I'm curious as to why the new iPhones use three identically sized camera sensors. From here, it would seem like different sizes allow for different perspectives which would be useful, especially with new features such as wide angle. Is it for aesthetic purposes?
In isolation it does appear that different sensor sizes/focal length allows for different perspectives decently. I wonder how other factors like aperture affect these perspectives and what tradeoffs there are.
Based on the explanation for the differences of these two sensors, is it safe to say camera's with large sensors will never be replaced by the sensors bound to our current form factor for smart phones?
I always wondered why my photo-enthusiast friends kept using what I considered to be "old school" cameras... Now I know.
if having a larger sensor with larger focal length allows for a better FOV in general, then it seems that there will always be a benefit to having larger cameras over just miniaturizing them, which is interesting given the general push for compactness in technology.
It feels like the camera on a smartphone has such a limited focal length because of the limited thickness. However, in the recent decade, the resolution of a smartphone taken photo has improved so much. Some of them can be compared to old cameras. I am wondering how the phone factories achieved this?

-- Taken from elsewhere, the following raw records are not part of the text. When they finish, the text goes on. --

Trigonal Cu3Fe2VO6 from first principles

The starting structure is Materials Project mp-1216357.

VASP relaxed the atoms and the lattice in PBE+U, with PBE PAW potentials (O, V_pv, Fe_pv, Cu), a 520 eV cutoff, Gaussian smearing of 0.05 eV, U = 3.25 eV on V d, U = 5.3 eV on Fe d and 9×9×1 k-points along the computed cell's own vectors. r2SCAN was run once at that geometry, with no U, from the same starting spins. The spins are collinear and spin–orbit coupling is left out, so no moment has an orbital part. An atom's moment is the part within a sphere round it, so the atoms' moments needn't add up to the cell's. In a test, such moments on V to Ni lay typically 0.2 to 0.4 μB from measured ordered moments. In a test, a search of spin orders like the one below ended with antiparallel spins for three in four known antiferromagnets, and with parallel ones for seven in eight ferromagnets.

Computing times, on virtual CPUs of a shared server
Method | k-points | Work | Runs | Total CPU time
PBE+U (VASP) | 9×9×1 | 1 cell of 24 atoms, relaxed | 8 | 11 h
r2SCAN (VASP) | 9×9×1 | 1 cell of 24 atoms, fixed geometry | 1 | 90 min
A total includes any relaxation, mostly from another method's geometry, and further runs for band edges, spin states, other properties or references, whose cells and meshes can differ.

The PBE+U formation energy is against the pure elements, each relaxed by the same method but with no U on V or Fe. It includes the fitted corrections of Wang et al. (2021) that the Materials Project uses: −0.687 eV for each O, −1.700 eV for each V and −2.256 eV for each Fe. In a test on known compounds, such values lay typically 0.05 eV per atom from measured enthalpies, and over 0.18 in one case of ten. It doesn't show whether the crystal is stable against other compounds.

Property | Method and value
Net spin moment of the 24-atom cell | PBE+U gives 0.00 μB, r2SCAN gives 0.00 μB
Formation energy | PBE+U gives −1.499 eV/atom
Volume | PBE+U gives 11.87 Å³ per atom

In PBE+U the state given has antiparallel spins that cancel, and a gap at the computed k-points. Its spins started with sizes of 3 μB on V and 5 μB on Fe. The cell was doubled to hold this order. The crystal was first relaxed from a start with parallel spins, and two other patterns of signs were then tried at that geometry. The lower lay 155 meV per atom of Fe or V below the first state, so it was relaxed in its turn and is the one given. The first had parallel spins, with a net moment of 24.00 μB for this cell. An order that wasn't tried may lie lower. The relaxation kept the symmetry of the atoms and their starting spins. Any distortions of under 0.02 Å were then averaged out.

The crystal is trigonal (P-3m1). Its 24-atom cell in POSCAR format:
Cu3Fe2VO6
1.0
3.0857 0 0
-1.5428 2.6723 0
0 0 34.5421
O V Fe Cu
12 2 4 6
Direct
0.6667 0.3333 0.3631
0.3333 0.6667 0.0297
0 0 0.1965
0 0 0.3035
0.6667 0.3333 0.4703
0.3333 0.6667 0.1369
0.6667 0.3333 0.8631
0.3333 0.6667 0.5297
0 0 0.6965
0 0 0.8035
0.6667 0.3333 0.9703
0.3333 0.6667 0.6369
0 0 0
0 0 0.5
0.6667 0.3333 0.1667
0.3333 0.6667 0.3333
0.6667 0.3333 0.6667
0.3333 0.6667 0.8333
0 0 0.25
0.6667 0.3333 0.4167
0.3333 0.6667 0.0833
0 0 0.75
0.6667 0.3333 0.9167
0.3333 0.6667 0.5833

Spin moments in μB, in the same order of atoms:
PBE+U: −0.24 0.00 0.23 −0.23 0.00 0.24 0.24 0.00 −0.23 0.23 0.00 −0.24 1.90 −1.90 4.29 −4.29 −4.29 4.29 0.00 −0.05 0.05 0.00 0.05 −0.05
r2SCAN: −0.29 0.00 0.29 −0.29 0.00 0.29 0.29 0.00 −0.29 0.29 0.00 −0.29 1.83 −1.83 4.12 −4.12 −4.12 4.12 0.00 −0.06 0.06 0.00 0.06 −0.06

Chiming in, I think the always-improving quality on cell phone cameras is quite impressive given their size limitations. My partial understanding of this is that phones compensate with more sophisticated image processing that brings the quality up sufficiently for the casual photo-snapper. For instance, this article (old) cites how phones use accelerometer/gyroscope data to more accurately provide image stabilization: https://www.wired.com/2015/12/smartphone-camera-sensors/ . Blur is a pretty dominant issue among point-and-shooters, and if you have data about how a camera was moving to create a certain blur, you can more accurately/easily remove that blur!
@frgalvan IMO no, since mass-market cameras will always be limited by the human eye in the end, so any non-perceptible improvement is not going to matter. For telescopes, etc, it's a different story.